Final Fantasy VII Original Soundtrack is a soundtrack album containing musical tracks from the game, composed by Nobuo Uematsu and produced by Uematsu and Minoru Akao. It was originally released on February 10, 1997 through DigiCube and later reissued directly by Square Enix on May 10, 2004. The soundtrack spans 85 tracks over four discs and has a combined duration of 4:39:53. A limited edition was produced along with the original album, containing illustrated liner notes with several pictures of Uematsu’s workspace and personal effects, various cutscenes and in-game screenshots from the game, and a discography.

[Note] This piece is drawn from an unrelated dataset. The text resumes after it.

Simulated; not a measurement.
{"formula": "BiCuPtS3", "space_group": "P2_12_12_1", "property": "dielectric response", "method": {"name": "r²SCAN perturbation theory, at 0 K", "program": "dft", "known_error": "In our tests of r²SCAN on salts of Pb or Bi, without spin–orbit coupling, the static permittivity was typically 17% from the measured one and up to 68% (12 crystals), and the electronic permittivity was typically 26% too low where it was over 10 (6 crystals)."}, "notes": ["Our six compounds of Cu had electronic permittivities 15 to 38% too high.", "The indices and the reflectance, at normal incidence, hold well below the gap and above the vibrations, and the polarisability is by Clausius and Mossotti's relation. A single permittivity is a mean over directions, and the single index and the reflectance follow from the mean electronic permittivity. The principal indices are listed lowest first, and the birefringence is their spread.", "Tensors have x along a and y in the plane of a and b, and a Born tensor is that of the atom at its site's listed position, with a row for each direction of the field. An element's sites are numbered in the structure's order.", "The listed frequencies are harmonic, at Γ and transverse, with each degenerate set given once. Stability away from Γ wasn't calculated.", "The static permittivity is for a cell that keeps its shape, so it leaves out any part from a piezoelectric strain.", "The remaining notes are on the crystal's structure and ground state.", "The ground state's band edges weren't searched for again with spin–orbit coupling, so its gap with that may be too wide. The ground state's two gaps alone don't show whether spin–orbit coupling has inverted the bands.", "r²SCAN puts Cu's and Ag's filled d levels too high, so such a compound's gap is typically 0.6 to 1.1 eV too narrow, and can close.", "With spin–orbit coupling a gap in r²SCAN is usually too narrow, unless the bands are inverted, so it needn't be nearer the real one than the gap without."], "caution": "Some of these results are doubtful; see the notes after them.", "structure": {"cell": {"a": 4.951, "b": 7.755, "c": 12.642}, "sites": [["Bi", "4a", 0.0901, 0.1191, 0.1307], ["Cu", "4a", 0.0226, 0.119, 0.4389], ["Pt", "4a", 0.0049, 0.6324, 0.7496], ["S", "4a", 0.2342, 0.6357, 0.9127], ["S", "4a", 0.2392, 0.1266, 0.9109], ["S", "4a", 0.2379, 0.3809, 0.704]], "relaxed_in": "r²SCAN", "starting_structure": "a calculated one from the Materials Project"}, "values": {"static_permittivity": 27.7, "electronic_permittivity": 17.2, "ionic_permittivity": 10.5, "refractive_index": 4.15, "principal_refractive_indices": [3.973, 4.226, 4.248], "birefringence": 0.275, "reflectance_below_the_gap": 0.374, "electronic_polarisability_Å3_per_formula_unit": 24.4, "static_permittivity_tensor": [[26.9, 0, 0], [0, 26.2, 0], [0, 0, 30.1]], "electronic_permittivity_tensor": [[15.8, 0, 0], [0, 18.0, 0], [0, 0, 17.9]], "born_charges_e": [{"site": "Bi", "mean": 4.5, "tensor": [[5.12, -0.22, -0.77], [-0.07, 3.82, -0.37], [-0.28, -0.37, 4.54]]}, {"site": "Cu", "mean": 0.59, "tensor": [[0.73, 0.16, -0.51], [0.03, 0.63, 0.06], [0.12, -0.03, 0.43]]}, {"site": "Pt", "mean": -0.86, "tensor": [[-1.48, -1.42, 1.81], [-1.44, -0.98, 0.69], [2.4, 0.16, -0.13]]}, {"site": "S1", "mean": -1.28, "tensor": [[-1.8, 0.35, -0.37], [0.55, -1.03, -0.14], [-0.39, 0.1, -1.0]]}, {"site": "S2", "mean": -2.13, "tensor": [[-1.83, -0.39, -0.07], [-0.73, -1.41, 0.4], [0.04, 0.14, -3.15]]}, {"site": "S3", "mean": -0.82, "tensor": [[-0.74, 0.04, -0.71], [0.14, -1.03, 0.01], [-0.94, -0.06, -0.68]]}], "infrared_active_frequencies_cm-1": [46, 52, 55, 58, 65, 67, 69, 76, 81, 81, 87, 88, 103, 105, 113, 113, 119, 119, 121, 124, 142, 143, 153, 153, 225, 231, 233, 252, 254, 259, 267, 280, 280, 284, 288, 288, 303, 303, 303, 319, 320, 325, 326, 334, 335, 347, 352, 353, 354, 369, 370], "permittivity_that_each_adds": [0.48, 0.65, 0.3, 0.44, 2.16, 1.52, 1.95, 0.0, 0.02, 0.02, 0.11, 0.03, 0.29, 0.02, 0.29, 0.08, 0.06, 0.42, 0.05, 0.0, 0.05, 0.02, 0.02, 0.0, 0.02, 0.05, 0.35, 0.01, 0.0, 0.0, 0.23, 0.1, 0.28, 0.03, 0.02, 0.16, 0.01, 0.0, 0.1, 0.0, 0.0, 0.02, 0.0, 0.0, 0.06, 0.0, 0.02, 0.02, 0.01, 0.0, 0.01], "other_optical_frequencies_cm-1": [31, 58, 66, 71, 84, 86, 106, 117, 140, 235, 256, 271, 277, 296, 314, 328, 353, 355], "highest_polar_longitudinal_frequency_cm-1": 370}, "ground_state": {"method": "r²SCAN", "program": "dft", "energy_above_hull_meV_per_atom": 0, "magnetic_order": "none"}, "notes_on_the_results": {"notes": ["The k-mesh may be coarse for the vibrations. It wasn't refined further, since a small error in their forces would change the static permittivity by under 4%.", "The least direct gap is only 0.73 eV in r²SCAN, whose gaps are usually too narrow, and spin–orbit coupling is left out, so the electronic permittivity and the figures that follow from it may be far off.", "Of the 10.5 that the ions add to the mean permittivity, 2.16 comes from the vibration at 65 cm⁻¹ (kinetic energy 55% Bi, 28% Pt and 10% Cu), 1.95 from that at 69 cm⁻¹ (37% Bi, 36% Pt and 20% Cu) and 1.52 from that at 67 cm⁻¹ (50% Bi and 41% Pt). The lowest vibration that adds 0.1 or more is at 46 cm⁻¹ (50% Bi, 36% Pt and 11% S), and adds 0.48. The polar vibrations' mean frequency, weighted by what each adds and taken over inverse squares, is 71 cm⁻¹.", "The lowest optical vibration's kinetic energy is 47% Bi, 29% Pt and 14% S, and the highest one's 99% S.", "Spin–orbit coupling may invert the bands, and these values, which leave it out, could then be far off."]}, "run_times": {"this_property": ["r²SCAN DFPT Γ-point phonons, permittivity and Born charges with their ground state (24 atoms, 96 k-points, 288-point k-mesh for the density and further k-points of its own for the field's response): 14 min on 16 vCPUs (AMD EPYC)."]}}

The soundtrack covers a wide variety of musical genres, including rock, techno, orchestral, and choral, although the soundtrack as a whole is primarily orchestral. While many of the tracks were intended as background music, reviewers noted the emotional intensity of several tracks, especially “Aerith’s Theme”, which plays during a moment described as “the most shocking moment in video games,” and has been described as the most memorable track from the album. The theme has become popular among fans, and has inspired various arrangements. Other notable tracks include “Main Theme of Final Fantasy VII”. Themes from this track play during several other tunes from the soundtrack, such as “Words Drowned by Fireworks”, to tie the soundtrack together.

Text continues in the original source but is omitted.